* _EXCERPTED PASSAGE_:
########################################

Will Ellis’ photograph from “Places and Spaces” exhibit Image via cmany.org
Merging the work of three contemporary artists, “Focus: Artist as Observer” is the latest installment of the Children’s Museum of Art‘s Pop-Up Museum series that puts NYC under a photographic microscope. This summer exhibition, which is on view at CMA’s Cynthia C. Wainwright Gallery from June 10th to September 7th, focuses on the theme of identity with each artist’s contribution providing a particular angle on this theme. Will Ellis‘ “Places and Spaces,” for example, is a brilliant examination of abandoned spaces that illustrates the desolate beauty of NYC’s antiquated environments. These include intimate shots of the defunct Creedmoor Psychiatric Center and the Domino Sugar Refinery, among others.
Richard Renaldi’s photograph from “Faces and Characters”. Image via cmany.org
Richard Renaldi‘s “Faces and Characters” is a series of gigantic photographs depicting seemingly candid interactions on the city streets. In comparison to Will Ellis’ contribution, these glimpses of urban life scale down the perspective from large environments to close-ups of only a few individuals.

########################################

* _TASK DESCRIPTION_:
Use the passage on the "Focus: Artist as Observer" exhibition to answer these short questions.
(a) In which gallery is the exhibition on view?
(b) Which psychiatric center appears in Will Ellis' shots?
(c) What is the title of Richard Renaldi's series of gigantic photographs?

* _DATASET EXCERPT_:
########################################

0.4528, 0.3075, 0.6534], ["La", 0.7723, 0.5665, 0.9398], ["La", 0.7921, 0.6671, 0.6977], ["O", 0.4751, 0.9719, 0.9605], ["La", 0.9139, 0.1189, 0.8161], ["Sc", 0.9691, 0.0992, 0.6438], ["O", 0.7267, 0.9942, 0.9043], ["O", 0.7978, 0.6723, 0.615], ["Sc", 0.6226, 0.934, 0.8696], ["O", 0.8945, 0.4838, 0.9165], ["O", 0.3817, 0.7956, 0.7373], ["O", 0.0697, 0.3715, 0.7344], ["O", 0.3775, 0.6761, 0.6176], ["O", 0.4641, 0.9865, 0.6159], ["O", 0.545, 0.4393, 0.8303], ["La", 0.3389, 0.3498, 0.9394], ["O", 0.0364, 0.7816, 0.6725], ["O", 0.3245, 0.4133, 0.6993], ["Sc", 0.6397, 0.4649, 0.6367], ["O", 0.6958, 0.8509, 0.9601], ["O", 0.803, 0.1777, 0.9605], ["O", 0.6222, 0.278, 0.7772], ["O", 0.0813, 0.1624, 0.8493], ["Sc", 0.1188, 0.2806, 0.7024], ["La", 0.3246, 0.4435, 0.649], ["N", 0.6842, 0.7733, 0.721], ["O", 0.93, 0.7218, 0.8309], ["O", 0.1481, 0.9066, 0.902], ["O", 0.718, 0.121, 0.8502], ["O", 0.8274, 0.9198, 0.6634], ["O", 0.2398, 0.9458, 0.7871], ["O", 0.5099, 0.5138, 0.6142], ["O", 0.1256, 0.62, 0.7832], ["O", 0.8172, 0.5278, 0.6603], ["O", 0.1772, 0.5352, 0.6657], ["La", 0.2939, 0.2826, 0.8221], ["O", 0.1507, 0.1453, 0.6679], ["Sc", 0.162, 0.3006, 0.8787], ["La", 0.1453, 0.9747, 0.7003], ["La", 0.5666, 0.4511, 0.7621], ["O", 0.1638, 0.8405, 0.617], ["O", 0.7462, 0.8972, 0.8058], ["O", 0.6834, 0.3599, 0.9648], ["Sc", 0.3191, 0.6655, 0.8733], ["La", 0.5009, 0.7957, 0.934], ["N", 0.259, 0.4687, 0.8536], ["La", 0.6721, 0.2853, 0.824], ["O", 0.2163, 0.7291, 0.8439], ["O", 0.3308, 0.2794, 0.8904], ["O", 0.4142, 0.091, 0.8374]]}, "definitions": "The barrier for holes is the channel's valence edge less the insulator's, and that for electrons is the insulator's conduction edge less the channel's. By our own rule, the glass's valence edge passes over one filled level for every 20 anions, which in oxides usually puts it 0.2 to 0.7 eV under the highest, and with nitrogen can put it further. Its conduction edge passes over up to as many empty levels that are spread over fewer than ten atoms.", "run_times": ["r²SCAN and HSE06 on the channel's crystal (4 atoms): 11 s on 16 vCPUs (Intel Xeon).", "melt, quench and vibrations of the glass with PET-MAD, 6 runs (97 atoms): 1,941 to 2,314 s each on 4 vCPUs (AMD EPYC).", "r²SCAN relaxation of the glass in the DFT code, 6 runs (97 atoms): 365 to 1,195 s each on 16 vCPUs (Intel Xeon).", "levels of the glass in the DFT code, once with HSE06 and twice with dielectric-dependent PBE0, 6 runs (97 atoms): 465 to 896 s each on 16 vCPUs (Intel Xeon).", "melt and quench of the insulator on the channel with PET-MAD, 10 runs (281 atoms): 488 to 1,452 s each on 16 vCPUs (AMD EPYC, Intel Xeon).", "r²SCAN relaxation of the stack in the DFT code, 10 runs (371 atoms): 765 to 2,161 s each on 16 vCPUs (Intel Xeon)."]}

########################################

* _EXPECTED ANSWER_:
(a) CMA's Cynthia C. Wainwright Gallery
(b) The defunct Creedmoor Psychiatric Center
(c) "Faces and Characters"